- [BRIEF] From the text on iterator benchmarks, list every representation given for the ahash style, each with its average time in µs.

Iterator (iter / iter_u8 / iter_usize)

Using native iterators where available.

Style Representation avg time (µs) avg thrpt (GiB/s)
ahash Vec<String> 12.387 17.902
ahash Box<[Box<str>]> 12.145 18.259
ahash lite-strtab 12.897 17.195
ahash lite-strtab (null-padded) 14.774 15.010
u8 Vec<String> 17.998 12.321
u8 Box<[Box<str>]> 17.916 12.378
u8 lite-strtab 17.617 12.588
usize Vec<String> 7.751 28.610
usize Box<[Box<str>]> 7.845 28.268
usize lite-strtab 7.588 29.226

Reproduce with cargo bench --bench my_benchmark. Linux glibc. cargo 1.95.0-nightly (fe2f314ae 2026-01-30).

In summary, actual read performance on real data is within margin of error.

The overhead of looking up a string by ID is negligible. Any difference you see is mostly due to run to run variation.

I've experimented with data alignment too, but saw no notable difference in practice after aligning to usize boundaries to avoid reads across word boundaries. There may be some in random access patterns; I've only benched sequential here.

Assembly comparison

Instruction count to get &str, x86_64, release mode:

Method Instructions Access Pattern
lite-strtab::get ~12 bounds check → load 2 offsets → compute range → add base
lite-strtab::get_unchecked ~7 load 2 offsets → compute range → add base
Vec<String>::get ~8 bounds check → load ptr from heap → deref for (ptr, len)

- [AVAILABLE DATA]
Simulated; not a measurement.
{"formula": "Ca2WN3", "space_group": "P-1", "property": "lattice thermal conductivity", "of": {"temperature_K": 600}, "method": {"name": "the phonons' Boltzmann equation with three-phonon, four-phonon and isotope scattering, and wave-like tunnelling between branches, on forces from r²SCAN", "program": "The DFT code, phono3py 4.13 and FourPhonon 1.3, with our own scripts for the force constants", "known_error": "In our test of r²SCAN near 300 K on 7 crystals with such strongly damped phonons, it was typically a factor of 1.4 from the measured value, and mostly too low."}, "notes": ["The crystal is taken as perfectly ordered, and any mixing of its elements on one kind of site, as in a solid solution, would usually lower the conductivity, and greatly if their masses differ widely.", "The conductivity is a mean over directions, for the perfect lattice as it is at 0 K, whether or not that survives to this temperature.", "The force constants were fitted to the forces in 142 randomly displaced supercells, with Born charges found by perturbation theory with r²SCAN.", "The strongest bonds set the cubic forces' share, which says little of a loosely held atom.", "The carriers' medians are weighted by the heat that each mode carries, and that of the free path needn't be the product of the other two. These medians follow whichever modes still carry the heat, so more scattering can raise them.", "Branches are counted from the lowest at each wavevector.", "The phonons' mesh has 729 wavevectors, and a listed mode's share of the heat is that of all its equivalent wavevectors together. The modes nearest Γ also stand for the longer waves that the mesh misses, so their shares, and those of the lowest frequencies, depend on the mesh. The four-phonon rates are sampled at random, so the lifetime and share of a mode that is scattered mostly that way can be far off.", "Tunnelling between branches is in the conductivity, and is left out of the shares of the heat and of the medians.", "An element's sites are numbered in the order in which the structure lists them.", "Wavevectors q are in the reciprocal axes of the conventional cell.", "The values leave out spin–orbit coupling.", "The remaining notes are on the crystal's structure and ground state.", "The gap in r²SCAN is typically 20 to 30% too narrow, by our tests."], "caution": "Some of these results are doubtful; see the notes after them.", "structure": {"cell": {"a": 5.725, "b": 5.878, "c": 6.563, "alpha": 73.29, "beta": 69.71, "gamma": 63.51}, "sites": [["Ca", "2i", 0.0854, 0.195, 0.1843], ["Ca", "2i", 0.3549, 0.5631, 0.279], ["W", "2i", 0.3395, 0.0656, 0.6982], ["N", "2i", 0.0691, 0.3751, 0.7693], ["N", "2i", 0.3168, 0.8863, 0.4863], ["N", "2i", 0.4191, 0.82, 0.9334]], "relaxed_in": "r²SCAN", "starting_structure": "a guess, made by putting other elements into another crystal's structure, and relaxing or resizing it with learned potentials"}, "values": {"conductivity_W_per_m_K": 1.8, "conductivity_by_axis_W_per_m_K": {"a": 1.5, "b": 1.9, "c": 1.7}, "principal_conductivities_W_per_m_K": [1.5, 1.7, 2.1], "isotopically_pure_conductivity_W_per_m_K": 1.8, "conductivity_in_100_nm_grains_W_per_m_K": 1.6, "conductivity_by_axis_within_one_100_nm_grain_W_per_m_K": {"a": 1.4, "b": 1.7, "c": 1.6}, "frequency_below_which_heat_is_carried_in_100_nm_grains_cm-1": {"50%": 65, "90%": 311}, "percent_of_heat_by_the_lowest_three_branches_in_100_nm_grains": 68, "lattice_thermal_diffusivity_mm2_per_s": 0.7, "isochoric_heat_capacity_MJ_per_m3_K": 2.52, "heat_carriers": {"median_free_path_nm": 7.3, "median_speed_km_per_s": 2.7, "median_lifetime_ps": 2.5, "percent_of_heat_capacity_that_carries_half_the_heat": 0.9}, "frequency_below_which_heat_is_carried_cm-1": {"50%": 55, "90%": 275}, "percent_of_heat_by_frequency_cm-1": {"0 to 100": 74, "100 to 200": 12, "200 to 300": 5, "300 to 400": 3, "400 to 500": 1, "500 to 600": 0, "600 to 700": 1, "over 700": 5}, "percent_of_heat_by_branch": {"1": 18, "2": 29, "3": 25, "4": 4, "5": 3, "6": 1, "7 to 36": 20}, "modes_that_carry_the_most_heat": [{"branch": 3, "at": "q = (0, 1/9, 0)", "equivalent_wavevectors": 2, "frequency_cm-1": 42, "speed_km_per_s": 5.7, "lifetime_ps": 9.4, "percent_of_heat": 2.9}, {"branch": 3, "at": "q = (1/9, 0, 0)", "equivalent_wavevectors": 2, "frequency_cm-1": 39, "speed_km_per_s": 5.2, "lifetime_ps": 8.8, "percent_of_heat": 2.2}, {"branch": 2, "at": "q = (0, 1/9, 0)", "equivalent_wavevectors": 2, "frequency_cm-1": 21, "speed_km_per_s": 3.0, "lifetime_ps": 25, "percent_of_heat": 2.1}, {"branch": 3, "at": "q = (1/9, 0, 1/9)", "equivalent_wavevectors": 2, "frequency_cm-1": 42, "speed_km_per_s": 4.8, "lifetime_ps": 10, "percent_of_heat": 2.1}, {"branch": 3, "at": "q = (0, 0, 1/9)", "equivalent_wavevectors": 2, "frequency_cm-1": 31, "speed_km_per_s": 5.2, "lifetime_ps": 8.2, "percent_of_heat": 1.8}, {"branch": 3, "at": "q = (1/9, 1/9, 0)", "equivalent_wavevectors": 2, "frequency_cm-1": 41, "speed_km_per_s": 5.2, "lifetime_ps": 6.7, "percent_of_heat": 1.6}, {"branch": 2, "at": "q = (0, 0, 1/9)", "equivalent_wavevectors": 2, "frequency_cm-1": 17, "speed_km_per_s": 3.0, "lifetime_ps": 20, "percent_of_heat": 1.4}, {"branch": 2, "at": "q = (1/9, 0, 0)", "equivalent_wavevectors": 2, "frequency_cm-1": 21, "speed_km_per_s": 2.8, "lifetime_ps": 19, "percent_of_heat": 1.4}], "heat_capacity_weighted_anharmonic_linewidth_percent_of_frequency": 7.2, "cubic_forces_at_classical_thermal_displacements_percent_of_harmonic": 21, "four_phonon_percent_of_heat_carrying_phonons_scattering": 18, "tunnelling_percent_of_conductivity": 29}, "ground_state": {"method": "r²SCAN", "program": "dft", "energy_above_hull_meV_per_atom": 99, "magnetic_order": "none"}, "notes_on_the_results": {"notes": ["The direction of the lowest principal value lies 24° from a.", "The conductivity would be 18% higher without four-phonon scattering, and unchanged in the relaxation-time approximation.", "Our own correction for the longest sound waves, which phono3py's mesh samples poorly, gives 10% of the conductivity.", "The grains' walls are taken to scatter every phonon. The conductivity in grains includes 0.51 W/(m K) of tunnelling, which was calculated again with the walls' scattering added to the modes' widths. The values by axis within one grain include tunnelling.", "Tunnelling isn't calculated again for the mean values without four-phonon scattering and with one isotope of each element, but is held at 0.51 W/(m K).", "By the fitted force constants, the lowest optical mode at Γ is 92 cm⁻¹, with 66% of its kinetic energy on W, 19% on Ca (12% on Ca1) and 16% on N; and the lowest mode of the waves that double the cell, at q = (1/2, 1/2, 0), is 30 cm⁻¹, moving the atoms mostly along c, with 59% of its kinetic energy on W, 21% on N (13% on N1) and 20% on Ca (13% on Ca1). Under 40 cm⁻¹ the fit can be off by tens of cm⁻¹, and can hide a weak instability. A mode can be low because its atoms are heavy, so these shares needn't show which atom is held most loosely.", "At 600 K its phonons are strongly damped. Heat then also shifts their frequencies, which is left out, and can change the value by a third or more.", "A separate calculation of its harmonic spectrum, by frozen waves, found no imaginary mode at its own wavevectors."]}, "run_times": {"this_property": ["Drawing of randomly displaced supercells: 2 s on 4 vCPUs (AMD EPYC).", "r²SCAN single point, 118 runs: from 6 s (60 atoms, 6 k-points) to 50 s (60 atoms, 2×2×2 k-mesh) on 16 vCPUs, summing to 31 min.", "r²SCAN single point, 28 runs (36 atoms): from 24 s (9 k-points) to 49 s (12 k-points) on 4 vCPUs (Intel Xeon), summing to 18 min.", "r²SCAN DFPT permittivity and Born charges with their ground state (12 atoms, 144 k-points, further k-points of its own for the field's response): 34 s on 16 vCPUs (Intel Xeon).", "phono3py and FourPhonon, phonon Boltzmann transport with three-phonon scattering and randomly sampled four-phonon processes, after a fit of force constants to given forces (12 atoms, 729 three-phonon q-points): 8.7 min on 16 vCPUs (AMD EPYC).", "Together these used 12 vCPU-hours."]}}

- [OUTPUT BELOW]
Vec<String>: 12.387
Box<[Box<str>]>: 12.145
lite-strtab: 12.897
lite-strtab (null-padded): 14.774